Twelve subjects were presented with the source, target, and transformed recording and were asked to provide two subjective scores for each transformation, the S score and the Q score.
In an embodiment of the invention, after the training set was created as described above and system 100 was trained. The performance of system 100 in predicting the subjective test values were evaluated using 10-fold cross validation. For this purpose, two male and two female speakers are reserved as the test set. Two male and two female speakers are reserved as the validation set. The objective distances among the remaining male-male pairs and female-female pairs are used as the input to system 100 and the corresponding subjective scores as the output. After training, the subjective scores are estimated for the target speakers in the validation set and the error for the S-score and the Q-score is calculated.
Furthermore, decision trees can be trained with the ID3 algorithm to investigate the relationship between the subjective test results and the acoustical feature distances. In an experimental result, a decision tree trained with data from all source-target speaker pairs distinguishes male source speaker no. 3 from the others by using only H1-H2 characteristics. The low subjective scores obtained when he is used as a target speaker indicate that it is harder to generate this speaker's voice using voice conversion. This speaker had significantly lower H1-H2 and f0 as compared to the rest of the speakers as correctly identified by the decision tree.
The system described above predicts the conversion quality based on a given donor. A donor can be selected from a plurality of donors for a voice conversion tasked based on the predicted Q score and S score. The relative importance of the Q and S score depends on the application. For example, in the example of motion picture dubbing, audio quality is very important, so a high Q score may be preferable even at the expense of similarity to the target speaker. In contrast, in a TTS system applied to voice response on a phone system where the environment might be noisy, such as a roadside assistance call center, the Q score is not as important, so the S score could be weighted more heavily in the donor selection process. Therefore in a donor selection system, donors from a plurality of donors are ranked using their Q-score and S-score and the best choice in terms Q-scores and S-scores is selected, where the relationship between the Q and S scores is formulated based on the specific application.
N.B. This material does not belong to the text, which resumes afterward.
Calculated properties

DFT (r2SCAN) run on interstitial H in amorphous InGaZnO4 of low density (5.53 g/cm³), charge -1, with H bonded to Zn at 1.62 Å, Zn at 1.76 Å, In at 2.21 Å, and 2.47 Å from the nearest O (remark: a learned potential made the glass; this method's wavenumbers just missed their lab check) finished: ω_max of H (harmonic) = 1652 cm⁻¹, QTAIM charge of H = -0.46 e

The invention has been described herein using specific embodiments for the purposes of illustration only. It will be readily apparent to one of ordinary skill in the art, however, that the principles of the invention can be embodied in other ways. Therefore, the invention should not be regarded as being limited in scope to the specific embodiments disclosed herein, but instead as being fully commensurate in scope with the following claims.